By BBC News Online's community affairs reporter, Cindi John
A parent at the school attended by the 10-year-old boy fatally stabbed in south London is organising a petition complaining about the level of bullying there.
The head teacher, Mark Parsons, has said he is proud of his school's anti-bullying policy and is satisfied the death was not connected with the school. But parent Marion Flynn says the bullying is "out of control". She has four children at the school and said she had been to see the head several times about the problem. She was outside the school collecting signatures for a petition calling on Mr Parsons to do more to tackle bullying. 'One death is too many' Her petition says: "We the parents think the headmaster of Oliver Goldsmith's should do more about bullying in the school and in the playground. "We now think he should take measures to stop verbal and physical bullying as one child's death is one too many." Ms Flynn told BBC News Online: "I know there is bullying in this school because my kids have been bullied and the headmaster does not do enough about bullying. "There is a bully problem in the school and it's out of control." Her son had played football with Damilola, she said.
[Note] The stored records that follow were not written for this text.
H 6.041 7.088 17.548
O 4.987 2.786 17.628
H 1.652 4.134 17.614
H 8.661 9.49 17.593
H 9.566 4.935 17.681
C 8.255 3.231 17.956
H 3.149 6.915 17.994
H 10.214 9.072 18.323
C 9.001 4.443 18.476
O 4.905 5.505 18.496
C 9.186 9.365 18.54
H 5.018 2.741 18.584
S 10.44 1.194 18.708
H 7.676 2.731 18.736
H 5.662 5.121 18.942
H 8.297 5.176 18.882
H 8.684 8.549 19.065
H 9.697 4.166 19.269
C 9.136 10.634 19.367
H 8.416 0.172 19.512
H 9.571 10.477 20.359

A slab (C4H24Hf28O63S2), relaxed in r2SCAN+rVV10 with the first 49 atoms held:
121
Lattice="11.0452 0 0 -0.3012 10.8186 0 0 0 35" pbc="T T F"
H 3.936 6.808 6
O 4.146 7.474 6.655
H 0.503 1.544 7.021
H 2.618 3.776 7.006
O 1.034 0.885 7.479
O 1.971 3.436 7.627
H 6.892 8.544 7.691
O 1.544 9.102 7.87
O 9.528 8.735 8.066
Hf 3.057 7.979 8.209
H 4.377 10.627 8.22
O 2.018 6.307 8.3
O 4.565 9.685 8.312
O 6.901 8.256 8.61
Hf -0.088 9.996 8.558
O 10.165 4.413 8.75
Hf 2.333 1.742 8.914
O 4.261 1.958 8.916
Hf 1.026 4.792 8.981
H 6.879 6.044 8.958
O 9.872 0.572 9.287
O 6.962 5.309 9.578
O 7.57 2.533 9.751
Hf 8.725 8.243 9.782
O 1.72 0.124 9.932
Hf 5.617 9.168 10.042
O 1.548 3.061 10.13
Hf 8.717 4.309 10.109
O 3.958 7.954 10.117
Hf 5.618 2.347 10.356
O 9.403 6.454 10.39
O 10.53 9.066 10.431
O 5.564 0.263 10.567
Hf 8.797 1.012 10.78
O 7.66 9.826 10.836
O 0.983 5.385 10.872
O 5.046 4.194 10.951
O 6.887 7.56 10.973
O 9.74 2.813 11.216
Hf 6.206 5.764 11.69
O 1.466 8.172 11.661
Hf 0.732 10.249 11.7
Hf -0.152 6.857 11.828
Hf 0.517 3.438 11.92
O 7.726 4.499 11.956
O 4.279 2.08 12.061
O 6.846 1.814 12.203
Hf 3.387 7.977 12.179
O 5.192 9.052 12.168
O 9.958 0.165 12.263
O 0.981 1.479 12.339
O 4.175 6.114 12.33
Hf 5.151 0.298 12.636
O 10.296 5.037 12.587
O 2.799 10.18 12.552
Hf 4.023 4.002 12.762
O 9.408 8.097 12.786
Hf 7.382 8.691 12.753
O 2.086 3.876 13.162
O 6.747 6.878 13.481
O 6.687 10.458 13.493
Hf 7.48 3.127 13.6
O 5.768 4.237 13.604
O 0.453 9.91 13.73
O 0.394 6.872 13.912
Hf 10.789 1.066 13.991
O -0.074 3.157 14.229
O 3.017 8.117 14.243
O 8.859 1.726 14.262
O 4.434 0.168 14.535
Hf 10.221 5.156 14.569
Hf 10.154 8.601 14.746
O 8.279 4.7 14.775
O 7.95 8.767 14.839
Hf 2.252 10.095 14.763
H 5.779 4.868 14.91
O 3.192 5.205 15.02
Hf 7.912 0.127 15.146
O 1.567 1.23 15.075
O 6.574 1.877 15.108
Hf 1.86 3.334 15.166
O 3.892 2.858 15.302
Hf 7.417 6.682 15.406
Hf 1.927 6.808 15.371
O 9.632 10.526 15.401
O 9.466 6.842 15.6
O 0.736 5.052 15.824
O 5.864 5.309 15.83
O 0.989 8.625 15.863
Hf 4.933 1.343 16.097
H 8.459 3.063 16.59
O 3.118 10.694 16.712
O 6.247 10.704 16.713
Hf 4.18 4.692 16.812
O 6.567 7.708 16.909
H 6.146 9.768 16.984
H 10.025 3.648 17.171
O 2.919 6.464 17.179
O 2.356 3.579 17.251
C 9.03 3.316 17.486
H 6.012 7.203 17.524
H 2.523 10.749 17.464
O 5.093 2.845 17.6
H 1.693 4.133 17.68
H 10.71 6.332 17.803
H 9.676 1.332 18.003
H 3.164 6.937 17.978
S 8.144 4.781 18.127
H 8.792 8.007 18.052
H 10.39 8.781 18.074
H 5.696 2.937 18.342
C 9.115 2.156 18.456
O 4.89 5.588 18.475
C 9.725 8.097 18.611
H 8.121 1.785 18.717
C 10.401 6.748 18.763
H 5.66 5.263 18.95
H 9.628 2.446 19.374
H 0.242 6.811 19.401
S 9.362 5.495 19.602
H 9.492 8.53 19.585

A slab (C4H24Hf28O63S2), relaxed in r2SCAN+rVV10 with the first 49 atoms held:
121
Lattice="11.0452 0 0 -0.3012 10.8186 0 0 0 35" pbc="T T F"
H 3.936 6.808 6
O 4.146 7.474 6.655
H 0.503 1.544 7.021
H 2.618 3.776 7.006
O 1.034 0.885 7.479
O 1.971 3.436 7.627
H 6.892 8.544 7.691
O 1.544 9.102 7.87
O 9.528 8.735 8.066
Hf 3.057 7.979 8.209
H 4.377 10.627 8.22
O 2.018 6.307 8.3
O 4.565 9.685 8.312
O 6.901 8.256 8.61
Hf -0.088 9.996 8.558
O 10.165 4.413 8.75
Hf 2.333 1.742 8.914
O 4.261 1.958 8.916
Hf 1.026 4.792 8.981
H 6.879 6.044 8.958
O 9.872 0.572 9.287
O 6.962 5.309 9.578
O 7.57 2.533 9.751
Hf 8.725 8.243 9.782
O 1.72 0.124 9.932
Hf 5.617 9.168 10.042
O 1.548 3.061 10.13
Hf 8.717 4.309 10.109
O 3.958 7.954 10.117
Hf 5.618 2.347 10.356
O 9.403 6.454 10.39
O 10.53 9.066 10.431
O 5.564 0.263 10.567
Hf 8.797 1.012 10.78
O 7.66 9.826 10.836
O 0.983 5.385 10.872
O 5.046 4.194 10.951
O 6.887 7.56 10.973
O 9.74 2.813 11.216
Hf 6.206 5.764 11.69
O 1.466 8.172 11.661
Hf 0.732 10.249 11.7
Hf -0.152 6.857 11.828
Hf 0.517 3.438 11.92
O 7.726 4.499 11.956
O 4.279 2.08 12.061
O 6.846 1.814 12.203
Hf 3.387 7.977 12.179
O 5.192 9.052 12.168
O 9.961 0.164 12.262
O 0.983 1.479 12.34
O 4.173 6.115 12.328
Hf 5.157 0.301 12.637
O 10.3 5.038 12.595
O 2.796 10.18 12.551
Hf 4.021 4.006 12.756
O 9.408 8.095 12.787
Hf 7.383 8.688 12.753
O 2.088 3.872 13.164
O 6.747 6.877 13.483
O 6.69 10.453 13.49
Hf 7.475 3.129 13.605
O 5.761 4.239 13.606
O 0.451 9.909 13.731
O 0.39 6.874 13.915
Hf 10.79 1.067 13.989
O 8.858 1.727 14.248
O -0.069 3.157 14.223
O 3.02 8.116 14.241
O 4.43 0.156 14.534
Hf 10.223 5.145 14.58
Hf 10.155 8.6 14.744
O 8.271 4.715 14.757
O 7.954 8.768 14.84
Hf 2.25 10.09 14.761
H 5.77 4.885 14.904
O 3.201 5.199 15.02
Hf 7.914 0.136 15.137
O 1.567 1.228 15.079
O 6.552 1.859 15.073
Hf 1.859 3.334 15.167
O 3.888 2.855 15.325
Hf 7.42 6.683 15.411
Hf 1.931 6.807 15.369
O 9.632 10.532 15.408
O 9.47 6.846 15.616
O 0.756 5.064 15.815
O 5.856 5.32 15.827
O 0.991 8.622 15.865
Hf 4.935 1.333 16.09
O 3.122 10.682 16.713
O 6.262 10.706 16.722
Hf 4.182 4.68 16.807
O 6.567 7.727 16.912
H 6.16 9.763 16.97
O 2.926 6.453 17.182
S 9.012 3.32 17.271
O 2.344 3.592 17.26
H 5.996 7.217 17.507
H 2.518 10.742 17.459
O 5.093 2.83 17.606
H 1.674 4.179 17.631
H 10.417 6.007 17.757
H 3.182 6.939 17.97
S 8.255 5.047 18.07
H 10.036 1.494 18.273
H 5.748 2.898 18.304
H 8.818 7.886 18.273
O 4.914 5.577 18.472
C 9.744 5.96 18.613
C 9.483 2.324 18.727
H 7.637 1.219 18.915
H 5.699 5.263 18.928
C 9.325 7.346 19.073
H 10.192 2.89 19.335
H 10.213 5.395 19.421
H 10.212 7.91 19.368
C 8.296 1.832 19.532
H 7.729 2.676 19.931
H 8.649 7.299 19.929
H 8.631 1.228 20.378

She had met him a few times and said he was "a nice kid". She knew he was being bullied. "My son told me kids were calling him names like 'gay boy' and saying things about his mother," she said. Unaccompanied youngsters She is worried that other mothers are still allowing their children to go to and from school unaccompanied. "I'm one of the mums that brings my kids to school and take them home but other mums don't. "If it was a 17-18 year old you get used to it, with the drugs and the fighting and the shooting, but a boy like that, to leave him to die like that, he must have been in so much pain." Damilola's mother, Gloria, said her concerns over name calling were not taken seriously by staff at Oliver Goldsmith's. His cousin, Jordan Fayemi, 29, said: "Damilola had complained about being bullied after school hours. "We do not know if he was stabbed by someone from the school or by someone outside the school who knew somebody in the school."